# Thread: Product sigma algebra of a non-separable space

1. ## Product sigma algebra of a non-separable space

Hi, following is the question I have been thinking about for a while -

Is $\displaystyle \mathcal{B}(l_\infty \times l_\infty) = \sigma(\mathcal{B}(l_\infty) \times \mathcal{B}(l_\infty))?$

Can anyone help me on this? Thanks a lot.

3. ## Re: Product sigma algebra of a non-separable space

Thanks girdav. I have taken a look at this link but it doesn't specifically answer the question about $\displaystyle l_\infty$

4. ## Re: Product sigma algebra of a non-separable space

Michael Greinecker's answer can be used since $\displaystyle \ell^{\infty}$ has the same cardinality as $\displaystyle \mathbb R$.

5. ## Re: Product sigma algebra of a non-separable space

Right. Thanks a lot. I will read the bits in detail.

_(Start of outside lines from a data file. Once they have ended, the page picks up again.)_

First-principles data

formula, symmetry, system, theory, remark, result, expt.
trigonal TiRuAl3, P3m1, -, hybrid DFT (HSE06), -, D(E) averaged from about 0.2 eV below to about 0.2 eV above EF 0.306 states/eV per atom, -
tetragonal Ni3Zn, I4/mmm, -, PBEsol+DMFT, -, largest long-lived d-shell local moment in the paramagnetic state 0.220 Bohr magnetons; maximum equal-time d-shell moment 0.995 Bohr magnetons; quasiparticle mass enhancement factor m*/mb 1.949, -
monoclinic SnGeSi4N8, Pm, +0.5% uniaxial deformation along [100], DFT (r2SCAN), -, distance from Sn to its farthest first-shell neighbor 2.019 Å, -
Ba2SrAg3In9, Fmm2, -, hybrid DFT (HSE06), -, calculated band gap 0.00 eV, -
HfSiO4, I41/amd, -1% uniaxial strain along [001], hybrid DFT (HSE06), -, volume 10.6 Å³ per atom, unstrained HfSiO4 (I41/amd): volume = 10.73 Å³/atom (diffraction)
Hg4SSe2Te, R3m, -1.5% biaxial strain in the (10-10) plane, DFT (r2SCAN), "doubtful: the k-mesh, or the interpolation on it, may be too coarse", shortest bond length from Te to its first coordination sphere 2.769 Å, -
monoclinic OsS2Br12, C2/m, at 0.5 gigapascals, hybrid DFT (HSE06), -, calculated band gap 1.22 eV, -
LaCuSb2O7Cl, P4/mmm, -, DFT (r2SCAN), -, D(E) averaged from about 0.4 eV below to about 0.4 eV above EF 0.112 states/eV per atom; spin polarization ratio near the Fermi energy -60.11 %; maximum local spin moment 0.696 Bohr magnetons, -
tetragonal Pb2ZnOsO6, I4/m, -, MACE-MPA-0 (machine-learned potential), -, lowest optical phonon frequency at Γ (imaginary shown as negative) -93.23 1/cm, -
rhombohedral Ti2FeN, R-3m, -, DFT (PBEsol), -, volume 11.3 Å³ per atom, -
rhombohedral PbHfS3, R3c, "(0001) biaxial strain, ε∥ = -2.4%, ε⊥ = 0", DFT (r2SCAN), -, conduction-band effective mass 0.39 m₀, -
triclinic C10H12N2O8S2, P-1, -, r2SCAN+rVV10, -, volume 10.0 Å³ per atom, volume = 10.53 Å³/atom (diffraction)
PuIn3, P4/mmm, +2.4% biaxial strain in the (001) plane, DFT-LDA, not the ground state, D(E) averaged from about 0.4 eV below to about 0.4 eV above EF 2.079 states/eV per atom; maximum local spin moment 5.207 Bohr magnetons, -
monoclinic TaTi2S2Se4, Cm, (001)-plane biaxial strain: -1.5%, r2SCAN+D3(BJ), -, volume 20.6 Å³ per atom, -
tetragonal MgNa2SiSe4, I-42m, -, DFT (r2SCAN), -, conduction-band effective mass 0.27 m₀, -
tetragonal MnCoNbSi2, I-4m2, at the lattice parameters of MnCoZrSi2, hybrid DFT (HSE06), -, magnetic moment 1.00 μB per atom, -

DFT results

* BaCuO2 (barium copper oxide) [P42/mmc]: r2SCAN linear response, Monte Carlo Néel temperature by linear response 286 K
* Li2Fe2Ru2O9 (lithium iron ruthenium oxide) [P-3c1], transition: Néel: r2SCAN linear response, Monte Carlo Néel temperature by linear response 846 K
* YRuO4 [P21/c]: r2SCAN linear response, Monte Carlo Néel temperature by linear response 229 K
* Ca4Nd4Cu3Al2O16 [I4/mmm]: r2SCAN linear response, Monte Carlo Néel temperature by linear response 294 K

Computed values

| formula | symmetry | system | theory | CBM depth below vacuum [eV] |
|---|---|---|---|---|
| rhombohedral thorium(IV) nitride (01-15) | #166 | outermost layer N, subsurface ThN, from the bulk band edges | r2SCAN meta-GGA | 1.64 |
DFT (PBEsol) predicts that a (100)-cut slab of SrCuZnGe2 (about 9 Å thick (on the ordered crystal's own axes), with Cd for the outermost Zn) has a mean distance to the nearest neighbour of 2.623 Å, a height between the outermost atoms of 7.269 Å and a distance from a replaced site to the nearest atom of the rest of the film of 2.673 Å.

[r²SCAN] B2 LuMg [Pm-3m]: average volume per atom = 25.7 Å³/atom; vs measured: volume 25.89 Å³/atom (diffraction)
[r²SCAN] GdTiSi [P4/nmm]: average volume per atom = 21.0 Å³/atom
[r²SCAN] SrFe3O6 [C2/m]: average volume per atom = 13.5 Å³/atom
[PBEsol] TiWP [Pnma, #62]: average volume per atom = 14.3 Å³/atom
[r2SCAN+rVV10] Li2Au2I5Br3 [P1, #1], no spin: average volume per atom = 30.6 Å³/atom
[PBE] TlPrTe2 [R-3m, #166]: average volume per atom = 37.6 Å³/atom
[HSE06] BaRu2O6 [P-31m, #162]: average volume per atom = 14.8 Å³/atom
[PBE] LiMnSnO4 [Imma, #74]: average volume per atom = 11.9 Å³/atom
[PBE] La3Au4Ge4 [Immm, #71], no spin: average volume per atom = 22.5 Å³/atom
[PBE] C11b Cr2Al: average volume per atom = 12.8 Å³/atom
[r²SCAN] Li3MnRhO5 [C2/m, #12]: average volume per atom = 8.7 Å³/atom
[r2SCAN+U] Ni2ScRuO6 [R3, #146]: average volume per atom = 10.5 Å³/atom
[r²SCAN] LiZnAl4As5 [I-4, #82]: average volume per atom = 21.3 Å³/atom
[r2SCAN+D4] trichloroisocyanuric acid [R32, #155]: average volume per atom = 16.9 Å³/atom
[r2SCAN+rVV10] Rb2OsCl6 [I4/mmm, #139]: average volume per atom = 26.5 Å³/atom
[r²SCAN] K2Li4Te3 [P4/nmm, #129]: average volume per atom = 27.7 Å³/atom
[r2SCAN+rVV10] Nb9Se [C2/m, #12]: average volume per atom = 17.8 Å³/atom
[r²SCAN] CrVO4-type iron phosphate: average volume per atom = 10.8 Å³/atom; vs measured: FePO4 (P3121): volume 13.66 Å³/atom (293 K, diffraction)
[r2SCAN+rVV10] YGeSi [Cmcm, #63]: average volume per atom = 20.6 Å³/atom
[r²SCAN] UNiSi [Pnma]: average volume per atom = 16.8 Å³/atom
[r2SCAN+rVV10] Cs3(OH)3·2H2O [Pm]: average volume per atom = 13.7 Å³/atom
[r²SCAN] Ruddlesden-Popper Sr3Mn2O7: average volume per atom = 12.0 Å³/atom
[r2SCAN+rVV10] CsAsCl4 [P-1, #2]: average volume per atom = 30.4 Å³/atom
[r2SCAN+rVV10] BaSiOS2 [Ama2, #40]: average volume per atom = 23.6 Å³/atom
DFT results

[r2SCAN] non-crystalline In-Zn oxide of metal composition In:Zn = 2:1, In atom (bonded to 5 O; 3.06 Å from the defect) at interstitial H (charge +1; as a hydroxyl; nearest metals In at 2.6 Å, Zn at 2.6 Å, In at 2.7 Å, In at 3.1 Å and In at 3.2 Å) (remark: such values missed their lab check, which had only other elements; a learned potential made the glass; includes a lasting rearrangement of the glass): C_Q(¹¹⁵In) = 262 MHz, electric-field-gradient (EFG) asymmetry η = 0.63
[LAK on r2SCAN geometries] amorphous In-Ga-Zn oxide (In:Ga:Zn = 2:1:1), In atom (bonded to 5 O at 2.10 to 2.23 Å), defect-free, quenched sample 1 (remark: such values missed their lab check, which had only other elements; a learned potential made the glass; the sign means little, as η is near 1): C_Q(¹¹⁵In) = 43 MHz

6. ## Re: Product sigma algebra of a non-separable space

Originally Posted by girdav
Michael Greinecker's answer can be used since $\displaystyle \ell^{\infty}$ has the same cardinality as $\displaystyle \mathbb R$.
Hi girdav, I read the link again. The doubt I have is the theorems says that for spaces with cardinality greater than 'c' we have the non-equality. But from what I understood, he doesn't prove the equality for all spaces with cardinality equal to 'c'. Am I missing something?